February 13, 2009
Sirius XM Contemplating Bankruptcy
So sad about Sirius XM. When the two companies were urging the feds to approve their merger they argued that the market wasn't just satellite radio but all entertainment sources such as iPods, CDs, terrestrial and Internet radio, etc. They were right. The radio is hardly compelling with so many entertainment choices that don't come with a subscription. With close to 20 million subscribers and growing, the merged company still can't bring in enough cash flow to pay off combined capitalization debts approaching $1 billion this year. The current recession and sluggish credit markets are not helping. Looks as if bankruptcy is going to be the option, perhaps as early as Tuesday. The service will probably survive but the future can't look bright when the operation is nothing but a money pit. More from the Wall Street Journal and CNNMoney. [MG]
FTC Issues Ad Privacy Guidelines
February 11, 2009
Texas Judge Orders Site to Give Up Info on Anonymous Posters
There is a story in TechDirt regarding a Texas judge who has ordered the Topix web site to reveal the identity of 178 commentators. They made statements about a couple accused and acquitted of sexual assault charges. The article complains that the judge made the order too easily without investigating whether the statements were actually libelous. I'm not so sure about that. Some of the comments (described in a story in Ars Technica) are pretty dicey. It's important to protect anonymous commentary on the web, but libel is not protected by the First Amendment. I've never understood why unfettered commentary on the Internet should be treated differently than other media. In any event, the Texas Appellate Court and possibly the state Supreme Court can settle the issue with these defendants. Let justice be done. [MG]
February 10, 2009
FTC Finally Shuts Down Qchex.com
The FTC has finally shut down Qchex.com for unfair business practices. The case had started in 2006. Qchex basically allowed its users to create checks and draw on accounts without any verification whatsoever. The site was a magnet for fraudulent activity and the Court found that substantial fraud against consumers did occur.

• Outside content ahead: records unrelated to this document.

Simulation summary

At the PBEsol level, the (001) surface of MnS2 (space group Fd-3m) (4.7 Å film) shows a WF of 5.5 eV.

At the PBEsol level, the Bi_Cu defect in a sheet of CuO (5.56% Bi-doped) (remark: doubtful) shows a WF of 5.0 eV.

At the MS2 level, the (010) surface of TaNbSb2 (space group Imm2) (9.3 Å film) shows a WF of 4.7 eV.

According to LDA, the (10-10) surface plane of trigonal Al3Ni2Co (space group P-3m1) (film 10.5 angstroms in thickness) has a WF of 4.5 eV.

At the PBEsol level, a film with its surfaces parallel to the (0001) planes of Sb (roughly 11 angstroms thick) (remark: doubtful) shows a WF of 4.5 eV.

According to r2SCAN, the (11-20) surface plane of hexagonal ReMgN2 (space group P6_3/mmc) (film 5.8 angstroms in thickness) has a WF of 4.4 eV.

According to r2SCAN, the (11-20) surface plane of hexagonal Ag3Pd (space group P-6m2) (film 4.2 angstroms in thickness) has a WF of 4.3 eV.

According to PBE, the (010) surface plane of orthorhombic Al2Mo (space group Cmmm) (film 6.1 angstroms in thickness) has a WF of 4.3 eV.

At the SCAN level, the (11-20) surface plane of rhombohedral SnBeAs2 (space group R3m) (film 6.0 angstroms in thickness) shows a WF of 5.4 eV.

At the PBEsol level, the (100) surface plane of monoclinic In2MoWAs2 (space group C2/m) (film 18.7 angstroms in thickness) shows a WF of 4.1 eV.

According to LDA, the neutral V_Cd defect in a sheet of TiNiCdTe4 (cell size N_atoms = 28) (remark: doubtful) has a WF of 4.8 eV.

At the PBE level, Ta substituting for W in a sheet of WMoO6 (1 in 4) (remark: doubtful) shows a WF of 9.0 eV.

Computed values

We ran r²SCAN on HfTaSn [I4/mmm, No. 139] and found that its unscreened intraband plasma energy is 3.73 eV, its minimum unscreened plasma energy over polarizations is 3.61 eV, its ħω of the lowest plasmon is 18.20 eV, its solar absorptance α_s (opaque) is 45 %, its T_vis of a 10 nm film is 25 % and its hyperbolic bandwidth is 0.00 eV.
When YPt2Cu2 [I4/mmm, No. 139] is calculated with r²SCAN, the computed band gap in the presence of spin-orbit coupling is 0.00 eV.
We ran r²SCAN on La2TiRh3Ge4 [P-4m2] and found that its n(Rh 4d) per atom summed over filled states is 8.4, its band center ε_4d − E_F of occupied Rh states is -2.60 eV, its n(Ge 4s) per atom summed over filled states is 1.4, its band center ε_4s − E_F of occupied Ge states is -8.90 eV, its n(Ge 4p) per atom summed over filled states is 2.8 and its band center ε_4p − E_F of occupied Ge states is -3.04 eV.
We ran r²SCAN on Sc4PtZnGa2 [R-3m, No. 166] and found that its Im ε_inter at ħω = 0.5 eV is 49, its Im ε_inter at ħω = 0.75 eV is 28, its Im ε_inter at ħω = 1 eV is 24, its Im ε_inter at ħω = 1.25 eV is 22, its Im ε_inter at ħω = 1.5 eV is 19 and its Im ε_inter at ħω = 2 eV is 17.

Simulation summary

Calculations on the gas-phase dissociative electron attachment e⁻ + MoI2 → MoI⁻ + I with CCSD(T)//ωB97X-D3(BJ) (remark: not checked against measurements) yield a 0 K thermochemical threshold energy of 1.05 eV.

Calculations on the gas-phase dissociative ionization e⁻ + Ta(NEtMe)3 → Ta(NEtMe)2 + NEtMe⁺ (rearranged) + 2 e⁻ with PBE0-D3(BJ)//ωB97X-D3(BJ) (remark: not checked against measurements) yield a 0 K thermochemical threshold energy of 8.81 eV.

Calculations on the gas-phase ion-pair formation e⁻ + SiCpF2 → SiCpF⁺ + F⁻ + e⁻ with CCSD(T)//ωB97X-D3(BJ) (remark: not checked against measurements) yield a 0 K thermochemical threshold energy of 9.37 eV.

With r2SCAN-D4//ωB97X-D3(BJ), we obtain for the gas-phase dissociative electron attachment e⁻ + GeMe(CF3) → Ge(CF3)⁻ + CH3 (remark: not checked against measurements) a 0 K thermochemical threshold energy of 0.73 eV.

Calculations on the reaction TiOCl(g) + e⁻ → TiO(g) + Cl⁻(g) with PBE0-D3(BJ)//ωB97X-D3(BJ) (remark: not checked against measurements) yield a 0 K thermochemical threshold energy of 1.00 eV.

With r2SCAN-D4//ωB97X-D3(BJ), we obtain for the polar dissociation of an isolated GeHF2Cl molecule to GeHFCl⁺ and F⁻ by electron impact (remark: not checked against measurements) a 0 K thermochemical threshold energy of 10.63 eV.

Calculations on the ZrCl3 + I⁺ + 2e⁻ channel in the electron ionization of gas-phase ZrCl3I with B2GP-PLYP-D3(BJ)//ωB97X-D3(BJ) (remark: not checked against measurements; includes a large, rough spin-orbit shift) yield a 0 K thermochemical threshold energy of 13.83 eV.

Calculations on the gas-phase dissociative ionization e⁻ + GaMe3(OH2) → GaMe3 + H2O⁺ + 2 e⁻ with CCSD(T)//ωB97X-D3(BJ) (remark: not checked against measurements) yield a 0 K thermochemical threshold energy of 12.93 eV.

First-principles data

We ran PBE+D3(BJ) on ordered MoS0.5Se1.5 in P-3m1, #164 and found that its electron band mass is 0.59 mₑ.

We ran DFT (PBEsol) on pyrochlore indium germanate (under an applied pressure of 2 GPa) and found that its unit-cell edge length a is 9.736 angstrom, its ρ is 7.009 g/cm3, its average nearest-neighbor distance is 1.948 angstrom, its shortest Ge nearest-neighbour distance is 1.888 angstrom, its longest Ge–neighbour distance in the first coordination sphere is 1.888 angstrom and its volumetric strain is -0.916 %.

When a two-dimensional structure of ordered AlSe0.5S0.5 is calculated with DFT (PBEsol) (remark: doubtful), the IP is 6.1 eV.

When AlB2P2Sb in P3m1, #156 is calculated with PET-OMat-S+D3(BJ) (machine-learned potential), the cell volume per atom is 16 A^3/atom.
formula, symmetry, theory, remark, alloy formation enthalpy from the P63 parent compounds Tl3PO4 and Tl3AsO4 [meV/atom]
Tl6AsPO8, P3, LDA, doubtful: it includes the strain energy of another functional's geometry, -0.062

Calculated properties

At the HSE06 ΔSCF on r2SCAN+rVV10 geometries level, a C atom (in a molecule with no bond to the surface; bonded to 2 H and 2 C; 0.4 Å below the adsorbate-free surface's top heavy atom) of intact adsorbed BuSH on amorphous SiO2 surface with OH at an areal density of 4.1 nm⁻² (surface concentration Γ = 0.69 nm⁻²) (remark: its lab check passed, but had no case like this; one small patch, and a learned potential made the glass; the surface is metastable, as it has a lower form) shows a core-level C 1s binding energy (from the vacuum level of the adsorbate-free surface, calibrated to one measured line) of 290.37 eV.
At the r2SCAN ΔSCF on r2SCAN+rVV10 geometries level, a C atom (in C6H14NSi; bonded to H, N and 2 C; one of 2 alike) of reacted SiH3(NiPr2) (split into C6H14NSi (on O and Ru) and 3 × H (on Ru)) on Ru(0001)-p(2×2)-O (θ = 1/4, hcp sites) (surface concentration Γ = 0.99 nm⁻²) (remark: its lab check passed, but had no case like this; other products may be lower; the hole is probably overscreened in this small cell) shows a core-level C 1s binding energy (from the Fermi level, calibrated to one measured line) of 285.59 eV.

Simulation summary

GeScSbTe4 (I-4m2), [001] axis strained uniaxially by +0.75%
functional: DFT (LDA)
strain energy: 0.593 meV atom⁻¹
uniaxial stress σ (positive in tension): 0.836 GPa

Cu2CdTiTe4 (I-42m), [110] axis strained uniaxially by -0.5%
functional: DFT-PBEsol
strain energy: 0.093 meV atom⁻¹
uniaxial stress σ (positive in tension): -0.203 GPa

BiAsSe2Te, sheet, +1% biaxial strain in its plane
functional: PET-OMAD-S (machine-learned potential)
strain energy: 1.211 meV atom⁻¹
average in-plane stress σ2D (+ tensile, − compressive): 0.679 N/m

Si5CGe4 (R3m), uniaxial ε_[1-100] = +3%, ε⊥ = 0
functional: PET-OMAD-S (machine-learned potential)
strain energy: 7.603 meV atom⁻¹
uniaxial stress σ (positive in tension): 4.110 GPa

Ti5V2C2N5 (R3m), -3% isotropic strain within the (0001) plane
functional: PET-OMAD-S (machine-learned potential)
strain energy: 26.46 meV atom⁻¹
direction-averaged in-plane stress σip (positive for tension): -15.90 GPa

ordered MoS1.5Se0.5, isolated sheet, under an in-plane biaxial strain of +0.5%
functional: Stillinger-Weber (force field)
strain energy: 0.588 meV atom⁻¹
average in-plane stress σ2D (+ tensile, − compressive): 0.637 N/m

WC-type NbN, +1.5% isotropic strain within the (0001) plane
functional: SevenNet-0 (machine-learned potential)
strain energy: 8.693 meV atom⁻¹
direction-averaged in-plane stress σip (positive for tension): 8.181 GPa

In4PAs2Sb (Amm2), [010] axis strained uniaxially by +1.6%
functional: MACE-MPA-0 (machine-learned potential)
strain energy: 1.203 meV atom⁻¹
uniaxial stress σ (positive in tension): 0.786 GPa

HfZr3O8 (P1), -4.5% biaxial strain in the (001) plane, other dimensions held
functional: MACE-MPA-0+D3(BJ) (machine-learned potential)
strain energy: 76.14 meV atom⁻¹
direction-averaged in-plane stress σip (positive for tension): -22.87 GPa

Ti6VC2N5 (R3m), +1.5% isotropic strain within the (0001) plane
functional: PET-OMat-S (machine-learned potential)
strain energy: 6.692 meV atom⁻¹
direction-averaged in-plane stress σip (positive for tension): 7.226 GPa

InAl2GaO6 (R3), +1% biaxial strain in the (0001) plane
functional: PBE+D3
strain energy: 2.812 meV atom⁻¹
direction-averaged in-plane stress σip (positive for tension): 4.449 GPa

TiW (Cmmm), +3% uniaxial strain along [010]
functional: EAM (force field)
strain energy: 11.25 meV atom⁻¹
uniaxial stress σ (positive in tension): 7.112 GPa

BaTiO3 (Amm2), -2% isotropic strain within the (100) plane
functional: DFT-PBEsol
strain energy: 7.034 meV atom⁻¹
direction-averaged in-plane stress σip (positive for tension): -4.510 GPa

trigonal Te, uniaxial ε_[1-100] = +1%, ε⊥ = 0
functional: SevenNet-0+D3(BJ) (machine-learned potential)
remark: doubtful: this method may have relaxed the cell to another structure than the given one
strain energy: 0.557 meV atom⁻¹
uniaxial stress σ (positive in tension): 0.554 GPa

cuprite (Cu2O), [111] axis strained uniaxially by -3%
functional: PBE+U
strain energy: 0.544 meV atom⁻¹
uniaxial stress σ (positive in tension): -0.450 GPa

Hf4Al2CN (P-3m1), (0001)-plane biaxial strain: +1.5%, cell clamped out of plane
functional: PET-MAD-S 1.6 (machine-learned potential)
strain energy: 7.550 meV atom⁻¹
direction-averaged in-plane stress σip (positive for tension): 4.871 GPa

Qchex argued that they didn't commit fraud, it was their users. The Court didn't buy this at all, noting that without any verification standards in place the fraud could not have taken place. The penalty imposed included a fine of over half a million dollars. This was all of Qchex profits in the last year.
The press release from the FTC is here, and there are links to the Court's opinion from the same page. The arguments raised by defendant are some of the most specious theories one can present in court with a straight face, if that. The Court disagreed with all of them.
February 9, 2009
UMG Loses Summary Judgment Motion on Safe Harbor Application
A case that may have some impact on the Viacom-Google litigation has some dim news for copyright holders. The litigation is between UMG Recordings, Inc., and Veoh Networks. UMG sued Veoh, for what else, copyright violation due to some UMG content showing up on Veoh. The Veoh service is similar to YouTube, though its users can download videos from the site in a variety of ways.

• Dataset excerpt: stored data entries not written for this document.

Calculated properties

formula; space group; case; theory; remark; result; lab value
AgAuInAlS2Se2; C2; -; MACE-MPA-0+D3(BJ) (machine-learned potential); -; formation energy -0.5 eV/atom; -
Ga2STe; P63mc, #186; at p = 2 GPa; PET-OMat-S+D3(BJ) (machine-learned potential); -; lowest optical phonon at the zone centre (negative if imaginary) 24.09 cm⁻¹; -
Mg2Cu3As (magnesium copper arsenide); R-3m, #166; -; HSE06 hybrid DFT; without LO-TO splitting; highest zone-center phonon 274 cm-1; -
β-CoGa; -; biaxially strained by +1% in the (111) plane; DFT (PBEsol); -; lowest optical phonon at the zone centre (negative if imaginary) 229.2 cm⁻¹; -
Mn2Pb2S3Te; Pm, #6; -; HSE06 hybrid DFT; not the ground state; largest spin moment on one atom 4.503 μB; -
CaNb2O6 (calcium niobium oxide); C2/m, #12; biaxially strained by +0.5% in the (001) plane; DFT (PBEsol); without LO-TO splitting; highest zone-center phonon 847 cm-1; unstrained CaNb2O6 (Pbcn): highest zone-centre phonon = 904 cm⁻¹ (powder, FT-Raman at room temperature)
Cr-Fe-Pt compound CrFePt2; I-4m2, #119; -; r2SCAN meta-GGA; without LO-TO splitting; highest zone-center phonon 218 cm-1; -
Au-Cu-In-Sn compound Au2Cu2InSn; I4mm, #107; -; HISS; without LO-TO splitting; highest zone-center phonon 175 cm-1; -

Mo_6 on clean Si(100)-p(2×2) with buckled dimers, most favorable stacked or standing-up configuration / r²SCAN+rVV10 (remark: may include a change of the surface itself; an atom lies within the surface) / shortest Mo-Mo distance within the cluster 2.30 Å / shortest distance to a surface Si atom 2.39 Å / net Bader charge on the cluster 1.43 e / net Hirshfeld spin moment on the cluster 1.5 μB / adhesion energy against the free cluster frozen in this shape (positive if bound) 16.87 eV
second transition state in the aqueous cleavage of the Si-O bond of Si(OH)3-OSiH3 (a cluster model of SiO2) by acetic acid, 3 further explicit waters, etchant at 1 mol/L, associative path; at this point: Si-O breaks and H transfer / B3LYP-D4/C-PCM / Si-O distance (bond to the leaving group) 2.290 Å / magnitude of the imaginary frequency 136 cm-1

free H3Si-OSiH3 was studied in CCSD(T) (PySCF, basis: cc-pwCVTZ, core: correlated), where its energy of reaction with the CF radical equals -1.800 eV.

Within CCSD(T) (Psi4, jul-cc-pV(D+d)Z), free HF2Si-OSiF3 is found to have an energy of reaction with the CF radical of -1.421 eV.

Within CCSD(T) at the basis limit, free F2(HO)Si-OCH3 is found to have an energy of reaction with the CF radical of -3.284 eV.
Simulation summary

When monoclinic Ta12Pt2AgAl (P2/m) is calculated with MACE-MPA-0 (machine-learned potential), the volume per atom is 17 Å³/atom.
We ran PET-OMAD-S (machine-learned potential) on stephanite (Ag5SbS4) (under biaxial strain of -1% in the (010) plane) and found that its volume per atom is 20 Å³/atom. Experimentally, unstrained Ag5SbS4 (Cmc21) has a volume of 20.80 Å³/atom (diffraction).
When orthorhombic BaPbSn2O6 (Amm2) is calculated with MACE-MPA-0 (machine-learned potential) (remark: without LO-TO splitting), the ω_max(Γ) is 631 cm^-1.
We ran SevenNet-l3i5+D3(BJ) (machine-learned potential) on 2H-WSe2 (P63/mmc) (+1% uniaxial strain along [1-100]) and found that its E_strained − E_unstrained is 0.759 meV atom⁻¹ and its longitudinal stress in uniaxial tension (+) or compression (−) is 1.223 GPa.
We ran RPBE on wurtzite BP (under biaxial strain of -0.5% in the (0001) plane) and found that its electron band mass is 0.35 m0. Experiment gives unstrained BP (zincblende, F-43m) an electron mass of 0.67 m_e (300 K).
When tetragonal ordered PbHf0.5Ti0.5O3 (P4mm) is calculated with HSEsol, the calculated energy gap is 3.0 eV.
We ran DFT (r2SCAN) on fcc Ag and found that its density of states within about 0.2 eV of the Fermi energy is 0.257 states/eV per atom, its mean Fermi speed is 14.73 10⁵ m/s, its isotropic shear modulus μ (Hill approximation) is 29.54 GPa, its Young's modulus (Voigt–Reuss–Hill average) is 80.91 GPa, its elastic tensor component C11 is 124.1 GPa and its elastic tensor component C12 is 92.88 GPa. When Ag (Fm-3m) is measured, the shear modulus is 29 GPa (fcc), the Young's modulus is 83 GPa (bulk reference value), the C11 is 119 GPa (single crystal) and the C12 is 93 GPa (single crystal, 300 K).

UMG argued in a summary judgment motion that Veoh did not qualify for the DMCA safe harbor protection because it does not simply act as storage at the direction of the user. Veoh converts uploaded video to Flash and a few other formats in certain circumstances and, gasp, makes them available. The Court shot this argument down saying that the automated conversion process for videos does not pre-empt safe harbor provisions given that Congress did not intend such a narrow reading of the law.
UMG cited five videos for copyright violation, but did not bring them to the attention to Veoh through the take-down notice system established by the statute. The Court also noted that once a defendant such as Veoh became independently aware of infringing material it had a duty to disable access or remove the infringing content. Veoh did follow through on these videos by removing access to them once it became aware of their status.
The Court described the notice system Congress created as "cooperative." Content owners are upset that the Internet is exempt from infringing liability when other distribution channels are not. The Court here so noted but said that is the scheme Congress created for the Internet, and Veoh qualifies for safe harbor protection. As the Court stated in footnote 6 of the opinion:
UMG argues that under Veoh's analysis of the statute “acts that would never be permissible outside the online context would be somehow immunized from liability as long as they were done with a computer.”Motion at 15-16. How-ever, in enacting the definition of “service pro-vider” for purposes of § 512(c) that is set forth in § 512(k)(1)(B), Congress explicitly noted that “A broadcaster or cable television system or satellite television service would not qualify, except to the extent it performs functions covered by [section 512(c) ].”H.R. Rep. 105-551(II)at p.64.
This is the system Congress set up when the act was passed. Internet sites are treated differently from other distribution channels due to the volume and interactive nature of the medium. A satellite or cable provider does not let the general public upload video to the system for general distribution. Even public access shows are scrutinized to some extent to eliminate copyright and obscenity issues, though sometimes this kind of materials sneak through. Content owners should get used to the idea that this is the methodology that they must follow to police their copyrights. If they don't like the model, they should get Congress to change the law.
The case is UMG Recordings v. Veoh Networks, Inc. (C.D. Cal. Dec. 29, 2008), 2008 WL 5423841.